**Task prompt:**
Answer these questions from the text below on the Society's general meetings.
1. Under which Act must the Annual General Meeting be held?
2. Unless otherwise provided, how many members present in person make a quorum?
3. Who can demand a poll on a resolution?

====== Selected extract ======

12. An Annual General Meeting of the Society shall be held in accordance with the provisions of the Associations Incorporation Act.
13. Any member of the Council may whenever  he thinks fit convene a general meeting, and general meetings shall be convened on such requisition or in default may be convened by such requisitions as provided by the Act.
14. Subject to the provisions of the Associations Incorporation Act relating to special resolutions and agreements for shorter notice, 21 days notice at least (exclusive of the day on which the notice is served or deemed to be served, and exclusive of the day for which notice is given) specifying the place the day and the hour of meeting and in case of special business the general nature of that business shall be given to such persons as are entitled to receive such notices from the Society.
15. For the purpose of Article 15 all business shall be special that is transacted at a general meeting and also all that is transacted at an Annual  General Meeting, with the exception of the consideration of the accounts, balance sheets, and the report of the Council and Auditors, the election of officers and other members of the Council in the place of those retiring, and the appointment of the Auditors, if necessary.

PROCEEDINGS AT GENERAL MEETINGS

16. No business shall be transacted at any general meeting unless a quorum of members is present at the time when the meeting proceeds to business.  Save as herein otherwise provided 20 members present in person shall be a quorum.  For the purpose of this article 'member' includes a person attending as a proxy or as representing a corporation which is a member.
17. If within half an hour from the time appointed for the meeting a quorum is not present, the meeting, if convened upon the requisition of members, shall be dissolved"  in any case it shall stand adjourned to the same day in the next week at the same time and place, or to such other day and at such other time and place as the Council may determine and if at the adjourned meeting a quorum is not present within half an hour from the time appointed for the meeting, the members present (being not less than three) shall be a quorum.
18. The President shall preside as Chairman at every general meeting of the Society or if there is no President, or if he is not present within fifteen minutes after the time appointed for the holding of the meeting or is unwilling to act, the Vice-President shall be the Chairman or if the Vice-President is not present or is unwilling to act then the members present shall elect one of their number to be Chairman of the meeting.
19. The Chairman may, with the consent of any meeting at which a quorum is present (and shall if so directed by the meeting), adjourn the meeting from time to time and from place to place, but no business shall be transacted at any adjourned meeting other than the business left unfinished at the meeting from which the adjournment took place.  When a meeting is adjourned for thirty days or more, notice of the adjourned meeting shall be given as in the case of an original meeting.  Save as aforesaid it shall  not be necessary to give any notice of an adjournment or the business to be transacted at an adjourned meeting.
20. At any general meeting a resolution put to the vote of the meeting shall be decided on a show of hands unless a poll is (before or on the declaration of the result of the show of hands) demanded -
 a)  by the Chairman, or
 b) by at least three members present in person or by proxy.
 Unless a poll is so demanded a declaration by the Chairman that a resolution has on a show of hands been carried or carried unanimously, or by a particular majority, or lost, and an entry to that effect in the book containing the minutes of the proceeding of the Society shall be conclusive evidence of the fact without proof of the number or proportion of the votes recorded in favour of or against the resolution.  The demand for a poll may be withdrawn.
21. If a poll is duly demanded it shall be taken in such a manner and either at once or after an interval or adjournment or otherwise as the Chairman directs, and the result of the poll shall be the resolution of the meeting at which the poll was demanded but a poll demanded on the election of a chairman or on a question of adjournment shall be taken forthwith.

====== Dataset section ======

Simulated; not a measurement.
{"formula": "ZrNiZn5", "space_group": "P4/mmm", "property": "electric field gradients and quadrupole couplings", "method": {"name": "r²SCAN", "program": "our DFT code", "known_error": "In our tests on 74 crystals, 83 quadrupole couplings of various elements lay typically 10% from the measured ones, and within 25% four times in five, though small ones can be far off."}, "notes": ["The gradients are for atoms at rest. Vzz is the tensor's principal value of largest size. A coupling is the size of eQVzz/h, for the isotope's tabulated quadrupole moment Q (Stone, IAEA, INDC(NDS)-0833, 2021). A site's number counts its element's sites in the structure's order.", "The gradient at Ni is less sure than the known error says. In our repeats of gradients over 0.3 × 10²¹ V/m² that passed our other checks, our DFT code's and VASP's sizes differed by over a quarter at 17 of 48 sites of Ni and 12 of 44 of Ir, against 4% of all others."], "caution": "Some of these results are doubtful; see the notes after them.", "structure": {"cell": {"a": 4.139, "c": 6.351}, "sites": [["Zr", "1a", 0, 0, 0], ["Ni", "1b", 0, 0, 0.5], ["Zn", "1c", 0.5, 0.5, 0], ["Zn", "4i", 0, 0.5, 0.299]], "relaxed_in": "r²SCAN", "starting_structure": "a calculated one from the Alexandria database"}, "values": {"sites": {"Zr": {"Vzz_1e21_V_per_m2": -2.11, "asymmetry": 0.0, "isotope": "91Zr", "quadrupole_coupling_size_MHz": 8.98, "highest_NQR_line_MHz": 2.69}, "Ni": {"Vzz_1e21_V_per_m2": -0.68, "asymmetry": 0.0, "isotope": "61Ni", "quadrupole_coupling_size_MHz": 2.68, "highest_NQR_line_MHz": 1.34}, "Zn1": {"Vzz_1e21_V_per_m2": 7.09, "asymmetry": 0.0, "Vzz_axis": "along c", "isotope": "67Zn", "quadrupole_coupling_size_MHz": 20.9, "highest_NQR_line_MHz": 6.27}, "Zn2": {"Vzz_1e21_V_per_m2": 6.37, "asymmetry": 0.71, "Vzz_axis": "at right angles to c", "isotope": "67Zn", "quadrupole_coupling_size_MHz": 18.8, "highest_NQR_line_MHz": 5.22}}}, "ground_state": {"method": "r²SCAN", "program": "our DFT code", "energy_above_hull_meV_per_atom": 40, "magnetic_order": "none"}, "notes_on_the_results": {"notes": ["At Zr and Ni, a coarser mesh of k-points may change the gradient by up to a quarter, or by 0.04 × 10²¹ V/m² where it is small."]}, "run_times": {"this_property": ["Our DFT code, r²SCAN single point with electric field gradients (7 atoms, 3,528 k-points): 15 s on 16 vCPUs (AMD EPYC).", "Our DFT code, r²SCAN single point with electric field gradients (7 atoms, 1,690 k-points): 16 s on 4 vCPUs (AMD EPYC).", "Together these used 5.1 vCPU-minutes."]}}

======

**Solved problem:**
1. The Associations Incorporation Act.
2. 20 members.
3. The Chairman, or at least three members present in person or by proxy.